# Thread: Urgent help request: Need help writing a query

1. Registered User
Join Date
Oct 2003
Posts
163

## Unanswered: Urgent help request: Need help writing a query

I urgently need help and guidance with writing a query to solve the
following scenario which is a bit complex:

In tableA I have product and their qty as below
ProdID ProdQty AllocatedAmount
P1 700
P2 400
P3 300
.... and so on

I'll explain the last column of tableA (AllocatedAmount) in a while for
which I have posted this query.

I have a one to many relationship where each multiple products are
defined against a category. Suppose I have defined the relationship as
such that both products P1 and P2 belong to Category C1. Product P3
belonging to category C2 and so on...

Now in tableB I have categories and amounts for each category recorded.
This could be the total amount of transactions for the category or
whatever.

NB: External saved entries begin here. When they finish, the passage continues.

Computed values

crystal	symmetry	method	remark	magnetic moment [μB per atom]
GaCo<sub>8</sub>Ca<sub>3</sub>SrKGe<sub>7</sub>	I4mm	r2SCAN+rVV10	the magnetic order is undecided	0.00
cesium aluminum tantalum telluride (CsAlTa<sub>4</sub>Te<sub>4</sub>)	P4/m	r2SCAN+rVV10	-	0.00
scandium rhenium oxide (ScReO<sub>5</sub>)	Pnma	r2SCAN	-	0.00
Zr<sub>11</sub>Lu<sub>12</sub>PO<sub>41</sub>N	Cm	r2SCAN	-	0.00
gamma2-Zn<sub>3</sub>Au	-	r2SCAN	-	0.00
rhodium tin telluride (Rh<sub>2</sub>SnTe)	P2<sub>1</sub>	r2SCAN+rVV10	-	0.00
Ag3VO4	P-43n	r2SCAN	-	0.00
Zr2TaSi2	P4/mbm	r2SCAN	-	0.00
barium silver telluride (Ba<sub>2</sub>Ag<sub>2</sub>Te<sub>3</sub>)	R-3m	r2SCAN	-	0.00
Ba-Zr-Re-Bi compound BaZr<sub>4</sub>Re<sub>3</sub>Bi	P4/nmm	PBEsol	-	0.00
rhenium cobalt silicide (ReCoSi)	Pnma	r2SCAN	the magnetic order is undecided	0.06
Ca2CoAlCr2O8	P2_1/c	r2SCAN	-	0.00
Mg<sub>2</sub>GeSiN<sub>4</sub>	Pmn2<sub>1</sub>	r2SCAN	-	0.00
Cd<sub>7</sub>Mg<sub>16</sub>Sb<sub>2</sub>Te<sub>23</sub>	P1	HSEsol	-	0.00
Y-Co-Ir-Al compound Y<sub>4</sub>CoIr<sub>3</sub>Al<sub>4</sub>	Pm	r2SCAN	-	0.00
Pd-Bi compound Pd<sub>2</sub>Bi	P6<sub>3</sub>/mmc	r2SCAN+rVV10	-	0.00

SO suppose tableB is like follows:
CatID CatAmount
C1 10,000
C2 14,000
C3 6,000
... and so on

And here's the challenge that I want to solve: I want to allocate the
amount for each category in a proportionate manner to the products
belonging to that category and using the ProdQty of each product I.e.
taking the example of P1 and P2 which both belong to category C1, I want
the amount of category C1 which is 10,000 to be distributed as per the
quantities of P1 and P2...thus if you do the basic math you'll see that
P1 should be allocated 63.63% of the amount (700+400 = 1100 and 700/1100
*100 = 63.63%) I.e. 10,000 * 63.63% = 6363 and P2 will be allocated
36.36% of 10,000 I.e around 3636. The calculated amounts are to be
stored in the AllocatedAmount column of tableA.
I hope this is clear? Though I have tried to explain as best as I could
but I do realize that this is a pretty challenging task

Eagerly looking forward to help.

2. Registered User
Join Date
Jul 2002
Posts
58

## Missing some info

This shouldn't be too difficult, but you columns in TableA and TableB do not contain the info to tell which Product is in which Category. Is there a CatID column in TableA or perhaps a TableC with columns of ProdID and CatID? Either way, the technique is to put a corelated subquery in the SET clause. It's just slightly more complex if there's a third table.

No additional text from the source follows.